A California woman’s decision to plaster emojis on her outside walls, a move neighbors say came after they reported her for renting out her home on Airbnb, has made headlines around the world. But the war in Manhattan Beach, a city in southern California, sums up a wider problem for neighborhoods transformed by the tech platform: what happens if your neighbors hate it?
Neighborly disputes over Airbnb and other home-share properties are frequent, said Dan Weber, the founder of Airbnb Hell, a website that collects horror stories from hosts, renters and neighbors of Airbnb homes.
“It is fairly common, unfortunately, for neighbors of Airbnb rentals to suffer just for living next to a space,” he said. “People staying in an Airbnb rental are usually on vacation, and what happens is that the neighbors end up inadvertently living next to a party house.”
Dozens of accounts on the site complain about noise levels, parking hazards and drug use near their homes. “I have listened to countless nights trying to sleep, through drunken, drugged behaviour, people roaring and screaming, night and early morning,” one user wrote. “The latest rave resulted in a near riot in front of the house when drunken partygoers screamed and fought in the front yard when the police came for the third time that day,” another said.
Weber said he had looked into class-action lawsuits against Airbnb, to be brought by both hosts and guests, but the company’s air-tight terms of service agreement generally prevents any kind of legal action. Neighbor complaints may be a loophole, however, as they “never consented to this”, he said. Cities such as New York and San Francisco have created hotlines to allow neighbors to report illegal short-term rentals in their buildings. Weber said Airbnb should be doing more to address the issue.
“If Airbnb did a better job of policing their own platform, this would be less of a problem,” he said. “It seems they choose profit over the safety, health and wellbeing of both their users and the neighbors.”
Airbnb said it launched its “Neighbor Tool” in 2016 to help community members to “be good neighbors in the places they call home”. “Hosting is a big responsibility and those who fail to meet our standards and expectations will be subject to suspension or removal,” an Airbnb spokeswoman told the Guardian.
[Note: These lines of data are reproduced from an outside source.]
Computed values

## SrZn3Al2 intermetallic (Cmcm)
r2SCAN meta-GGA results
R(450 nm): 70 %
R(550 nm): 69 %
R(633 nm): 67 %
R(650 nm): 66 %

## Zr3NiIrAuAl3 (P-6)
r2SCAN meta-GGA results
R(450 nm): 48 %
R(550 nm): 57 %
R(633 nm): 57 %
R(650 nm): 58 %

## calcium platinum nitride Ca3PtN (Pnma)
r2SCAN meta-GGA results
R(450 nm): 39 %
R(550 nm): 23 %
R(633 nm): 27 %
R(650 nm): 28 %

## Ti3RhAl2C (Fd-3m)
r2SCAN meta-GGA results
R(450 nm): 47 %
R(550 nm): 49 %
R(633 nm): 50 %
R(650 nm): 51 %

Simulation summary

## a-AlLaBaOxNy (Al:La:Ba = 71:15:14, O:N = 68:32)
r2SCAN with HSE06's shift results
remark: a learned potential made the glass
theoretical Tauc gap: 4.02 eV
refractive index at 633 nm: 1.921

## a-Sb–Se (50 at.% Sb and 50 at.% Se)
r²SCAN results
remark: a learned potential made the glass
static dielectric constant: 27.4

## a-In0.5Ga0.31W0.19O1.785
r²SCAN results
remark: a learned potential made the glass
static dielectric constant: 13.5

## a-B0.6Li0.25Si0.15O1.325
r2SCAN+rVV10 results
remark: a learned potential made the glass
density: 2.119 g/cm³
Young's modulus: 50.0 GPa
mean coordination of the cations: 3.50
mean bond length: 1.603 Å
formation energy: -2.60 eV/atom

## a-Zn0.65Sn0.15In0.13Ga0.07O1.25
r2SCAN with HSE06's shift results
remark: a learned potential made the glass
refractive index at 633 nm: 2.078

## a-La0.51Nb0.49O1.99
r²SCAN results
remark: a learned potential made the glass
static dielectric constant: 24.1

## a-HfYOxNy (Hf:Y = 86:14, O:N = 50:50)
r2SCAN with HSE06's shift results
remark: a learned potential made the glass
theoretical Tauc gap: 3.21 eV
refractive index at 633 nm: 2.448

## a-Ge0.19Si0.14Sb0.24S0.43
a learned potential results
density: 3.485 g/cm³
number density: 34.55 atoms/nm³
mean coordination: 2.967

## a-Si0.71P0.29O2.145
r2SCAN+rVV10 results
remark: a learned potential made the glass
density: 2.339 g/cm³
Young's modulus: 63.8 GPa
mean coordination of the cations: 4.04
mean bond length: 1.601 Å
formation energy: -2.73 eV/atom

## a-Ge0.4Te0.198Se0.402
HSE06 results
remark: a learned potential made the glass
theoretical gap without tail states: 1.65 eV

## a-Zr0.52Hf0.28Ti0.2O2
r²SCAN results
remark: a learned potential made the glass
static dielectric constant: 22.6

## a-In0.51Ga0.27Si0.22O1.61
r2SCAN with HSE06's shift results
remark: a learned potential made the glass
refractive index at 633 nm: 1.897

The online form allows people who live near rental properties to file complaints about problems including “noise, party, or disturbances”, common spaces such as parking and trash collection, and “ general concerns”.
And beyond just becoming a neighborly nuisance, Airbnb has faced a global backlash for the effects that converting permanent housing into holiday homes can have on entire communities. One paper from UCLA found Airbnb was “having a significant effect on Los Angeles’ housing market and is contributing to the housing crisis” in the city. The short-term rental economy has been blamed for upending housing markets in cities such as Barcelona and Paris, displacing locals and exacerbating urban inequality.
Apostolos Filippas, an economist who authored the paper The Tragedy of Your Upstairs Neighbors: When Is the Home-Sharing Externality Internalized?, said the immediate effects were complicated and difficult to measure. Short-term rentals might have positive effects such as bringing money to local economies and neighborhoods often overlooked by tourists, but they in turn might raise rental costs for local residents.
He and his co-author discussed both monetary and non-monetary impacts: will Airbnb cause your rents to go up? And perhaps more importantly, what does it do for your quality of life?
“How do you measure noise? The effect noise has on me may be different than the effects [it has] on others,” he said. “In the end, strangers are not subject to the same social norms as long-term neighbors, and they may not behave the same way.”
In Manhattan Beach, the community where the emoji house is located, neighbors say owner Kathryn Kidd retaliated with a bright paint job after the community reported her for renting out her home on Airbnb illegally.
The house is now bright pink and emblazoned with two large emojis, one with a zipper mouth (neighbors say it’s a “shut up” emoji) and another with eyes pointing in different directions and its tongue sticking out, both with exaggerated eyelashes. Locals say the piece amounts to “bullying” and an “F-U to the rest of the street”. Kidd claims it’s all in good fun.
She hired a local artist, Z the Art, to paint the mural after she was fined $4,000 for violating city laws on short-term rentals. The unit has now been relisted on Airbnb for rentals of a minimum of 30 days at a time, in keeping with local laws.
Kidd did not respond to a request for comment but previously told Easy Reader News the emojis were not intended to mock neighbors. “I’m trying not to offend anybody,” Kidd said. “I did it for the purpose of being happy, being positive, and I think it’s cute and quirky and kind of funny, and certainly was a time for the emoji.”
Z the Art said Kidd mentioned none of these issues to him when he was hired for the job. She did have “three or four specific emojis in mind” and they decided on two after he made some designs. He never expected his work to be at the center of a neighborhood war.
“The whole area is right up the street from the beach – I would kill to ever be able to afford property like that,” he said. “This just seems like way too much attention for a paint job; there’s a lot going on in the world.”